>|>|Today, which ones?
>|> Compaq OpenVMS and IBM OS/MVS are two examples
>|Are these OS's in continued widespread use, or are they dying? -- The thing
>|is that without those OS line separator conventions, one can decide that a
>|line separator should be \n, \r, or a \r\n (as in Java), and that would be
> I am assuming that you are ignorant and not being sarcastic.
Right. -- In my own safe world there are only UNIX, MacOS, and MSOS. I have
absolutely no knowledge about the others. And this line separator keeps
popping up all the time when porting software. So I am curious about other
models, newlines, all right, but also in general.
I got an offline explanation by Phillip Helbig how VMS works.
> Compaq OpenVMS is dying, I admit. It is the operating system
> for the former Digital Equipment Corporation computers, including
> both DEC VAX computers and DEC Alpha computers. But, there are
> quite a few of them still running and many are becoming home or
> personal systems. TeX and LaTeX are available for them.
> I do not see that International Business Machines Corporation
> going out of business any time soon nor do I see that IBM would
> be withdrawning its flagship operating system for its large
> mainframe computers. These computers have an upward compatible
> CISC architecture that dates its beginnings from the late 1950's
> and which had single system installations with multiple gigabytes
> of RAM and multiple terabytes of disk or disk-like storage in the
> late 1970's (I know this because I worked on some). These computers
> supported some form of interactive user environments since the
> early 1970's including CICS, TSO and POSIX-X/OPEN environments
> and frequently support several thousand users at the same time.

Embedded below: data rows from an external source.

Si0.83Sr0.13Al0.04OxNy glass (N/(N+O) = 0.23) / ML-DFT (r2SCAN) (remark: a learned potential made the glass) / energy of formation (E_form): -2.49 eV per atom
Si0.96Mg0.04O1.96 glass / ML-DFT (r2SCAN) (remark: a learned potential made the glass) / energy of formation (E_form): -2.92 eV per atom
La0.51Si0.49OxNy glass (N/(N+O) = 0.16) / ML-DFT (r2SCAN) (remark: a learned potential made the glass) / energy of formation (E_form): -3.06 eV per atom
Al2O3-Y2O3-SiO2 glass (37.4 mol% SiO2 and 22.8 mol% Y2O3, balance Al2O3) / ML-DFT (r2SCAN) (remark: a learned potential made the glass) / energy of formation (E_form): -3.28 eV per atom
amorphous Al95Y5 oxynitride with 13% N / ML-DFT (r2SCAN) (remark: a learned potential made the glass) / energy of formation (E_form): -2.86 eV per atom
SiO2-Ta2O5 glass (28.2 mol% Ta2O5, balance SiO2) / ML-DFT (r2SCAN) (remark: a learned potential made the glass) / energy of formation (E_form): -2.92 eV per atom
As36Se42Si10Te12 glass / ML-r2SCAN+D3 (remark: a learned potential made the glass) / energy of formation (E_form): -0.08 eV per atom
Si0.61Y0.25Al0.1Ta0.04OxNy glass (N/(N+O) = 0.16) / ML-DFT (r2SCAN) (remark: a learned potential made the glass) / energy of formation (E_form): -2.82 eV per atom
Si0.83Y0.17OxNy glass (N/(N+O) = 0.09) / ML-DFT (r2SCAN) (remark: a learned potential made the glass) / energy of formation (E_form): -2.85 eV per atom
amorphous Al58Sb42 oxide / ML-DFT (r2SCAN) (remark: a learned potential made the glass) / energy of formation (E_form): -2.50 eV per atom
As8Ga17S23Te52 glass / ML-r2SCAN+D3 (remark: a learned potential made the glass) / energy of formation (E_form): -0.19 eV per atom
Pu21Sb12Se67 glass / ML-r2SCAN+D3 (remark: a learned potential made the glass) / energy of formation (E_form): -0.77 eV per atom
SiO2-La2O3-Sc2O3 glass (20.3 mol% La2O3 and 14.9 mol% Sc2O3, balance SiO2) / ML-DFT (r2SCAN) (remark: a learned potential made the glass) / energy of formation (E_form): -3.37 eV per atom
MgO-SiO2-SrO glass (32 mol% SiO2 and 9 mol% SrO, balance MgO) / ML-DFT (r2SCAN) (remark: a learned potential made the glass) / energy of formation (E_form): -2.97 eV per atom
Si0.82Ti0.18O2 glass / ML-DFT (r2SCAN) (remark: a learned potential made the glass) / energy of formation (E_form): -2.94 eV per atom
Ge8S11Sb16Te65 glass / ML-r2SCAN+D3 (remark: a learned potential made the glass) / energy of formation (E_form): 0.01 eV per atom
Te0.79La0.21OxNy glass (N/(N+O) = 0.38) / ML-DFT (r2SCAN) (remark: a learned potential made the glass) / energy of formation (E_form): -1.34 eV per atom
Si0.52Sc0.22Ta0.21Al0.05OxNy glass (N/(N+O) = 0.23) / ML-DFT (r2SCAN) (remark: a learned potential made the glass) / energy of formation (E_form): -2.60 eV per atom
TiO2-SiO2-SrO glass (31 mol% SiO2 and 22 mol% SrO, balance TiO2) / ML-DFT (r2SCAN) (remark: a learned potential made the glass) / energy of formation (E_form): -3.10 eV per atom
amorphous Al57Sc18Si18Sr7 oxide / ML-DFT (r2SCAN) (remark: a learned potential made the glass) / energy of formation (E_form): -3.22 eV per atom
Al2O3-La2O3-TiO2 glass (30.5 mol% La2O3 and 9.5 mol% TiO2, balance Al2O3) / ML-DFT (r2SCAN) (remark: a learned potential made the glass) / energy of formation (E_form): -3.34 eV per atom
Si0.86Ta0.11Y0.03OxNy glass (N/(N+O) = 0.31) / ML-DFT (r2SCAN) (remark: a learned potential made the glass) / energy of formation (E_form): -2.25 eV per atom
Ge15Sb24Si19Te42 glass / ML-r2SCAN+D3 (remark: a learned potential made the glass) / energy of formation (E_form): 0.07 eV per atom
amorphous Si58Al42 oxide / ML-DFT (r2SCAN) (remark: a learned potential made the glass) / energy of formation (E_form): -2.97 eV per atom
Si0.83Y0.13Ti0.04OxNy glass (N/(N+O) = 0.37) / ML-DFT (r2SCAN) (remark: a learned potential made the glass) / energy of formation (E_form): -2.27 eV per atom
Si0.89Y0.11OxNy glass (N/(N+O) = 0.4) / ML-DFT (r2SCAN) (remark: a learned potential made the glass) / energy of formation (E_form): -2.16 eV per atom
SrO-SiO2-TiO2 glass (35 mol% SiO2 and 4 mol% TiO2, balance SrO) / ML-DFT (r2SCAN) (remark: a learned potential made the glass) / energy of formation (E_form): -3.20 eV per atom
amorphous Si78Mg22 oxynitride with 8% N / ML-DFT (r2SCAN) (remark: a learned potential made the glass) / energy of formation (E_form): -2.73 eV per atom
amorphous Sb78Y22 oxide / ML-DFT (r2SCAN) (remark: a learned potential made the glass) / energy of formation (E_form): -2.13 eV per atom
amorphous Si56La37Mg7 oxide / ML-DFT (r2SCAN) (remark: a learned potential made the glass) / energy of formation (E_form): -3.26 eV per atom
amorphous Si55Ta25Y20 oxynitride with 34% N / ML-DFT (r2SCAN) (remark: a learned potential made the glass) / energy of formation (E_form): -2.39 eV per atom
Ge0.84Al0.16O1.92 glass / ML-DFT (r2SCAN) (remark: a learned potential made the glass) / energy of formation (E_form): -2.24 eV per atom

Crystal	Symmetry	System	Method	Remark	Result
monoclinic Sr<sub>2</sub>Bi<sub>2</sub>O<sub>5</sub>	#14	single Bi ↔ Sr site swap, charge: 0	ML-r2SCAN	-	swap energy ΔE<sub>swap</sub> for two nearby atoms 0.99 eV
1L phosphorene on a Ni (100) electrode	-	-	ML-r²SCAN+rVV10	-	W<sub>ad</sub> (unrelaxed) 4.22 J/m2
Pm-3m SrTiO3(100) on R-3m Sr2NI(10-11)	-	-	ML-r²SCAN+rVV10 with HSE06 band edges	-	valence band offset ΔE<sub>v</sub> (positive if lower in Sr<sub>2</sub>NI) -2.13 eV
amorphous Si-Nb-Zr-Ta-O-N (cation ratio Si:Nb:Zr:Ta = 40:29:16:15, N/(N+O) = 0.66)	-	-	ML-r²SCAN+rVV10	a learned potential made the glass	gravimetric density 5.23 g/cm3
tetragonal Pb<sub>5</sub>Te<sub>4</sub>Se	#139	-	ML-r²SCAN+rVV10	-	electron band mass 0.168 m₀
Cr (110)/FeB-structured TiSi (110)	-	-	ML-r²SCAN+rVV10	this method failed a lab check	ideal work of separation (W<sub>sep</sub>) 3.51 J/m2
interface between VRh<sub>3</sub> and ZnO (000-1)	-	-	ML-r²SCAN with HSE06 band edges	this method failed a lab check	E<sub>c</sub> − E<sub>F</sub> at the interface 0.12 eV
AgAlSiS4	I-4	at 300 K	ML-r2SCAN	-	lattice thermal conductivity κ<sub>l</sub> in the absence of isotopic disorder 2.56 W/m·K
Bi	C2/m	dilute Sc solute	ML-r²SCAN+rVV10	-	heat of solution with respect to the pure elemental solute -0.58 eV
β-AlGaO<sub>3</sub>–β-AlIn<sub>0.25</sub>Ga<sub>0.75</sub>O<sub>3</sub> heterointerface grown on β-AlGaO<sub>3</sub>(010)	-	-	an ML model of a dielectric-dependent hybrid with spin–orbit coupling	this method failed a lab check	valence band offset ΔE<sub>v</sub> (positive if lower in β-AlIn<sub>0.25</sub>Ga<sub>0.75</sub>O<sub>3</sub>) 0.05 eV
amorphous boron titanium hafnium oxide (Ti/(B+Ti+Hf) = 0.11, Hf/(B+Ti+Hf) = 0.07)	-	-	ML-r²SCAN with HSE06's shift	a learned potential made the glass; this method failed a lab check	estimated Tauc-plot optical bandgap 4.87 eV
Li<sub>3</sub>As (10-10)/CaF<sub>2</sub> (110)	-	-	ML-r²SCAN+rVV10 with HSE06 band edges	-	valence band offset ΔE<sub>v</sub> (positive if lower in CaF<sub>2</sub>) 6.26 eV
tetragonal CrRu<sub>2</sub>Zn	#123	-	ML-r2SCAN	-	ħω_p 4.96 eV
monoclinic Li<sub>3</sub>Y<sub>2</sub>BiSe<sub>6</sub>	#12	point defect Pb<sub>Y</sub>, at the allowed chemical potentials that minimize its formation energy	ML-r²SCAN with HSE06 band edges	further charges may be stable	formation energy with the Fermi level at midgap -0.20 eV
amorphous SiO<sub>2</sub>/HfO<sub>2</sub> stack with an oxide layer whose cations are 50% technetium and 50% lanthanum	-	-	ML-r2SCAN	a learned potential made the glass; this method failed a lab check; the HfO2 is largely crystalline	V<sub>t</sub> shift -0.450 V
monoclinic ErLuMg<sub>2</sub>Fe<sub>2</sub>O<sub>8</sub>	#15	-	ML-DD-RSH-CAM with spin-orbit coupling	4f levels left out	estimated energy band gap 5.21 eV
tetragonal BeAl<sub>2</sub>FeB<sub>4</sub>Mo<sub>2</sub>	#127	-	ML-r2SCAN	-	formation energy -0.36 eV per atom
Li7SbO6	R3	-	ML-r2SCAN	-	m<sub>h</sub> 4.3 m₀
KTa0.75Sb0.25O3/AgTaO3 on AgTaO3(001)	-	-	an ML model of a dielectric-dependent hybrid with spin–orbit coupling	this method failed a lab check	conduction band offset ΔE<sub>c</sub> (positive if lower in KTa<sub>0.75</sub>Sb<sub>0.25</sub>O<sub>3</sub>) 0.01 eV
triclinic RbNpH<sub>2</sub>Br<sub>8</sub>	#2	-	ML-r²SCAN+rVV10	-	m<sub>h</sub> 9.1 m₀
Sr3Cu4Zn4	Immm	neutral Sr vacancy, Sr-rich	ML-r2SCAN	-	defect formation energy 2.29 eV
triclinic LiReGeO<sub>6</sub>	#2	-	ML-r2SCAN	-	estimated energy band gap 2.99 eV
amorphous As–Sb–Se–S (7 at.% As, 25 at.% Sb, 19 at.% Se and 49 at.% S)	-	-	ML-r²SCAN+rVV10	a learned potential made the glass	formation energy -0.09 eV per atom
tetragonal Ba<sub>4</sub>Zr<sub>3</sub>Se<sub>10</sub>	#139	-	ML-r2SCAN	-	K<sub>0</sub> 57 GPa
monoclinic FeCr<sub>2</sub>O<sub>8</sub>(AsO<sub>2</sub>)	#12	-	ML-r²SCAN+U+rVV10	-	electron band mass 7.9 m₀
Hg<sub>0.125</sub>Zn<sub>0.875</sub>Se<sub>0.9375</sub>Te<sub>0.0625</sub>–GaAs heterointerface grown on GaAs(001)	-	-	ML-HSE06 with spin–orbit coupling	this method failed a lab check	conduction band offset ΔE<sub>c</sub> (positive if lower in Hg<sub>0.125</sub>Zn<sub>0.875</sub>Se<sub>0.9375</sub>Te<sub>0.0625</sub>) 0.13 eV
monoclinic Cu<sub>3</sub>(SeO<sub>3</sub>)<sub>2</sub>Br<sub>2</sub>	#12	-	ML-r²SCAN+U+rVV10	-	formation energy -0.75 eV per atom
monoclinic BiLiTeSe	#4	-	ML-r²SCAN+rVV10	without LO-TO splitting	maximum zone-center phonon frequency (no LO-TO splitting) 283 cm^-1
C2H18CoN2O12P2	P-1	-	ML-HSE06	-	estimated energy band gap 5.17 eV
triclinic BaLa<sub>4</sub>Dy<sub>2</sub>Zr<sub>2</sub>NiO<sub>15</sub>	#2	-	ML-r2SCAN	-	m<sub>h</sub> 5.3 m₀
Ba2PoI2	P-3m1	-	ML-r²SCAN+rVV10	-	m<sub>h</sub> 1.64 m₀
amorphous MgLuWO<sub>x</sub> (Mg:Lu:W = 48:39:13)	-	-	ML-r²SCAN with HSE06's shift	a learned potential made the glass; this method failed a lab check	estimated Tauc-plot optical bandgap 4.36 eV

Task: estimate the ML-DFT (r2SCAN) result for the La-Ir-Cu-In compound La3Ir2CuIn3 (space group P-62m).
Answer: plasma frequency 3.42 eV

Task: estimate the ML model of a dielectric-dependent hybrid with spin–orbit coupling result for a Sr0.5Ca0.5HfO3/PbTiO3 heterostructure, coherently strained to (001)-oriented PrScO3 (remark: this method failed a lab check).
Answer: electron barrier from the first layer into the second -2.55 eV

Task: estimate the ML-hybrid DFT (HSE06) result for Ac4SbSi2Te8Br (space group P21/m).
Answer: estimated band gap 1.24 eV

Task: estimate the ML-DFT (r2SCAN) result for NiZr on amorphous Al2O3 (remark: a learned potential made the glass).
Answer: unrelaxed work of separation 2.96 J/m²

Task: estimate the ML-DFT (r2SCAN) result for an IrSi contact on diamond (100).
Answer: interface energy 3.97 J/m²

Q: What does ML-DFT-PBEsol give for Ta6BeGe2 (space group P-62m)?
A: The estimated band gap is 0.00 eV.

Task: estimate the ML-DFT (r2SCAN) result for an isolated Sn impurity in alpha-W.
Answer: heat of solution from its element 1.84 eV

Q: What does ML-r2SCAN+rVV10 with HSE06 band edges give for Ba3P2O8 (0001) on a trigonal SiO2 (10-11) substrate, coincidence cell 2?
A: The valence offset (film less substrate) is 3.84 eV.

Q: What does ML-DFT (r2SCAN) give for the (10-12) surface plane of Ti-Sn compound TiSn (space group P6/mmm)?
A: The work function is 4.06 eV.

Q: What does ML-DFT (r2SCAN) give for Ta4Nb3Si (space group P6/mmm)?
A: The plasma frequency is 3.49 eV.

Task: estimate the ML-r2SCAN with hybrid band edges result for the MoS2 monolayer/a-Ge0.9Al0.1O1.95 interface (remark: a learned potential made the glass; this method failed a lab check).
Answer: electron barrier 0.84 eV

Q: What does ML-DFT (r2SCAN) give for Al7InGaN9 (space group Fddd)?
A: The mean linear thermal expansion at 300 K is 6.0 ppm/K.

Task: estimate the ML-r2SCAN+rVV10 result for CdIn2SnAs4 (cadmium indium tin arsenide) (space group I-42m) (remark: without LO-TO splitting).
Answer: highest zone-center phonon 232 cm⁻¹

Q: What does ML-DFT (r2SCAN) give for amorphous Zr37Ti26Si20Hf17 oxide (remark: a learned potential made the glass)?
A: The static dielectric constant is 17.8.

Task: estimate the ML-r2SCAN+U and HSE06 result for GeTa2O6 (space group P42/mnm).
Answer: electronic permittivity 5.40

Task: estimate the ML-HSE06 with spin–orbit coupling result for an In0.5Ga0.5As0.0625Sb0.9375/Zn0.1875Mg0.8125Te heterostructure, coherently strained to (110)-oriented CdTe (remark: this method failed a lab check).
Answer: hole barrier from the first layer into the second 1.33 eV

Q: What does ML-r2SCAN+rVV10 give for amorphous Al26W7Te51Se16 (remark: a learned potential made the glass)?
A: The formation energy is -0.36 eV/atom.

Task: estimate the ML-r2SCAN with HSE06 band edges result for Ca on Cr's site in CaLaCrTiO6 (space group Pc) (remark: further charges may be stable).
Answer: transition level above valence band (0/-1) 0.65 eV

Q: What does ML-r2SCAN+rVV10 give for amorphous Al55Ca45 oxynitride with 12% N (remark: a learned potential made the glass)?
A: The formation energy is -3.02 eV/atom.

Task: estimate the ML-HSE06 with spin–orbit coupling result for a CdTe/Hg0.0625Cd0.4375Mg0.5Te heterostructure, coherently strained to (001)-oriented In0.75Al0.25As (remark: this method failed a lab check).
Answer: hole barrier from the first layer into the second 0.33 eV

Task: estimate the ML-DFT (r2SCAN) result for the (10-13) surface plane of Hf2Mn3Si (hafnium manganese silicide) (space group P63/mmc).
Answer: work function 3.77 eV

Q: What does ML-DFT (r2SCAN) give for the (1 1 0) surface plane of La-Au compound LaAu (space group Cmcm)?
A: The work function is 3.24 eV.

Q: What does ML-DFT (r2SCAN) give for the (0001) surface plane of Ba-Ca-Zn compound Ba9Ca10Zn3 (space group P-3m1)?
A: The work function is 2.51 eV.

Q: What does ML-r2SCAN+rVV10 give for Cs2PtCl2Br4 (space group P1) (at 300 kelvin)?
A: The isotopically pure lattice thermal conductivity is 0.40 W/(m K).

Q: What does ML-hybrid DFT (HSE06) give for the (0 1 0) surface plane of AgZnInTe3 (silver zinc indium telluride) (space group Cm) (from the bulk band edges)?
A: The ionization energy is 5.22 eV.

Task: estimate the ML-r2SCAN+rVV10 result for KSr2AcSe4 (potassium strontium actinium selenide) (space group P2/m).
Answer: hole mass 1.10 m_e

Q: What does ML-r2SCAN+U give for NpNi2F8 (neptunium nickel fluoride) (space group C2)?
A: The bulk modulus is 83 GPa.

Task: estimate the ML-DFT (r2SCAN) result for an amorphous SiO2–HfO2 dielectric stack incorporating a layer of Th–Sc–O with cation fractions of 75% Th and 25% Sc (remark: a learned potential made the glass; this method failed a lab check; the HfO2 is largely crystalline).
Answer: threshold shift -0.336 V

Q: What does ML-DFT (r2SCAN) give for K2Nb2O3F6 (space group Pnma)?
A: The hole mass is 5.0 m_e.

Task: estimate the ML-HSE06 with spin–orbit coupling result for a MgS/Zn0.5625Cd0.4375Se heterostructure, coherently strained to (001)-oriented GaSb (remark: this method failed a lab check).
Answer: hole barrier from the first layer into the second -1.30 eV

Task: estimate the ML-DFT (r2SCAN) result for Ba3Na2ZnGa2Sb2O12 (space group C2).
Answer: static dielectric constant 16.7

Q: What does ML-DFT (r2SCAN) give for the (1 0 1) surface plane of Cs4KPu3O12 (cesium potassium plutonium oxide) (space group Immm)?
A: The ionization energy is 3.63 eV.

amorphous Hf0.9Mg0.1O1.9 on InGaAs2 was studied in ML-r2SCAN with hybrid band edges (remark: a learned potential made the glass; this method failed a lab check), where its electron tunneling barrier equals 2.92 eV.

Within an ML model of a dielectric-dependent hybrid+SOC, the BaTiO3/CaSn0.25Zr0.75O3 heterojunction on BaTiO3(001) (remark: this method failed a lab check) is found to have a band offset VBM(first layer) − VBM(second layer) of 0.88 eV.

Within ML-DFT (r2SCAN), In2Tc3Zr [P4/mmm] is found to have a Drude plasma energy ħΩ_p of 4.54 eV.

Within ML-r2SCAN, quasi-harmonic to first order, HfMgN2 [R-3m] is found to have a r²SCAN orientation-averaged coefficient of linear thermal expansion at 300 K of 8.7 10⁻⁶/K.

V4GeRu2W3C6(001) surface [I4/mmm] was studied in an ML model of the study of adsorption in HSE06+D4 (starting from r2SCAN's structures), where its energy change on hydrogen adsorption using the HSE06 hybrid functional with Grimme's D4 dispersion equals -0.44 eV.

Pb2TaZr3 [Fmm2] was studied in ML-DFT (r2SCAN), where its predicted energy band gap equals 0.00 eV.

NbInSr2O6(211) surface [Fm-3m] was studied in ML-DFT (r2SCAN), where its γ_surf equals 1.36 J/m^2.

SnSr2Pd5 [I4/mmm] was studied in ML-DFT (r2SCAN), where its modulus of elasticity in shear equals 30.0 GPa.

Within ML-r2SCAN+rVV10 with HSE06 band edges, Pt3Sn(111) bonded to Ta2O5(110) (B-type pentoxide type) is found to have an n-type Schottky barrier of 2.31 eV.

Al3Te5(001) surface [P2_1/c] was studied in ML-DFT (r2SCAN), where its γ_surf equals 0.13 J/m^2.

Within ML-DFT (PBEsol), Ga2MgY2(211) surface [P4/mbm] is found to have a work function φ of 3.67 eV.

Sc3TeAu3Se2O3 [P-1] was studied in ML-DFT (r2SCAN), where its optical dielectric constant equals 9.7.

Within ML-r2SCAN with HSE06 band edges, a Nb-for-Si substitution (Nb_{Si}) in Zn2Si2As3P [C2] (remark: further charges may be stable) is found to have an E(0/−1) - E_VBM of 1.27 eV.

the Al0.25Ga0.75As0.6875P0.3125/Mg0.9375Hg0.0625S heterojunction on GaAs(001) was studied in ML-HSE06+SOC (remark: this method failed a lab check), where its band offset VBM(first layer) − VBM(second layer) equals 2.09 eV.

BiGa4CO6 [P-1] was studied in ML-DFT (r2SCAN), where its average linear thermal expansion coefficient at 300 K equals 5.4 10⁻⁶/K.

Within ML-r2SCAN with hybrid band edges, the a-Ti0.9Al0.1O1.95/InP interface (remark: a learned potential made the glass; this method failed a lab check) is found to have an electron tunneling barrier of 1.27 eV.

SPdCuSb2 [P4/nmm] was studied in ML-DFT (r2SCAN), where its predicted energy band gap equals 0.00 eV.

Within ML-DFT (PBEsol), Hf4BN3(011) surface [Cmcm] is found to have a γ_surf of 2.27 J/m^2.

Pnma BeAl2O4(100) on P63/mmc MoSe2(0001) was studied in ML-r2SCAN+rVV10 with HSE06 band edges, where its band offset VBM(film) − VBM(substrate) equals -1.32 eV.

Within ML-DFT (r2SCAN), In2Sb3Pt3Au [Pmm2] is found to have a modulus of elasticity in shear of 33.1 GPa.

Within ML-DFT (r2SCAN), Ti and Zr on each other's sites in Zr3TiN4 [Pm-3m] (charge: 0) is found to have a close anti-site pair energy of -0.25 eV.

Within ML-DFT (r2SCAN), amorphous germanium strontium scandium oxynitride (Sr/(Ge+Sr+Sc) = 0.28, Sc/(Ge+Sr+Sc) = 0.23, N/(N+O) = 0.22) (remark: a learned potential made the glass) is found to have a predicted gap with tail states of 3.07 eV.

Within ML-DFT (r2SCAN), TaN on GaN(10-10) is found to have an interfacial energy σ of -0.83 J/m^2.

Within ML-r2SCAN+rVV10, Sr2SnSbIn [P2_1/m] (remark: without LO-TO splitting) is found to have an ω_max(Γ) of 186 cm-1.

Within ML-r2SCAN+rVV10, a-P0.48Nb0.46Ba0.06O2.41 (remark: a learned potential made the glass) is found to have an elastic modulus (E) of 54 GPa.

Within ML-hybrid DFT (HSE06), Zn on the Te site (Zn_{Te}) in ZnSr2Te3 [Pnma] (remark: further charges may be stable) is found to have an E(+1/0) - E_VBM of 1.04 eV.

In0.5Al0.5As/Al0.25Ga0.75As0.125Sb0.875 on GaSb(110) was studied in ML-HSE06+SOC (remark: this method failed a lab check), where its band offset VBM(first layer) − VBM(second layer) equals -0.61 eV.

carbon nitride (C3N4) [Cmmm] was studied in ML-DFT (r2SCAN), where its r2SCAN-calculated ε_inf equals 3.09.

Within an ML model of a dielectric-dependent hybrid+SOC, NaNb0.25Sb0.75O3/LaScO3 on KTaO3(001) (remark: this method failed a lab check) is found to have a band offset VBM(first layer) − VBM(second layer) of -0.49 eV.

A neutral Ga monovacancy (V_{Ga}) in GaZnNb12Sc12Ge6 [C2/m] (gallium chemical potential at its upper limit) was studied in ML-DFT (r2SCAN), where its ΔE_f equals 3.12 eV.

Within ML-DFT (r2SCAN), HgCd4S5 [I-4m2] (remark: without LO-TO splitting) is found to have an ω_max(Γ) of 298 cm-1.

Within ML-DFT (r2SCAN), the LaRh2/Ge(001) metal-semiconductor junction is found to have an interfacial energy σ of -0.26 J/m^2.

> I seem to recall that TeX and LaTeX has been ported at least
> once to such systems.
> I feel that it would be appropriate not to preclude such systems
> in the future. All that would be required would be to do a
> record level translation at TeX's lips to trim trailing spaces
> if the record format is fixed and append a line terminator and
> feed that to TeX's mouth.
Thank you for your explanation.
Incidentally, I think that the new MacOS X (Mach based and BSD on the side)
uses something similar to VMS with file attributes (but I have not seen it
in real life).
From what I understand from VMS, one can set a file attributes to provide
the desired translations. Thus, even if one writes a version where files
are opened as binary, with say \n, \r, \r\n interpreted as newlines, one
can set an attribute to provide the proper translation; or this was the
impression I got from Phillip Helbig's description.
-- Under UNIX, MacOS, or MSOS, binary files are not translated at all, so
if one does not make the right newline convention or translate the files
first by some other means, it will not work.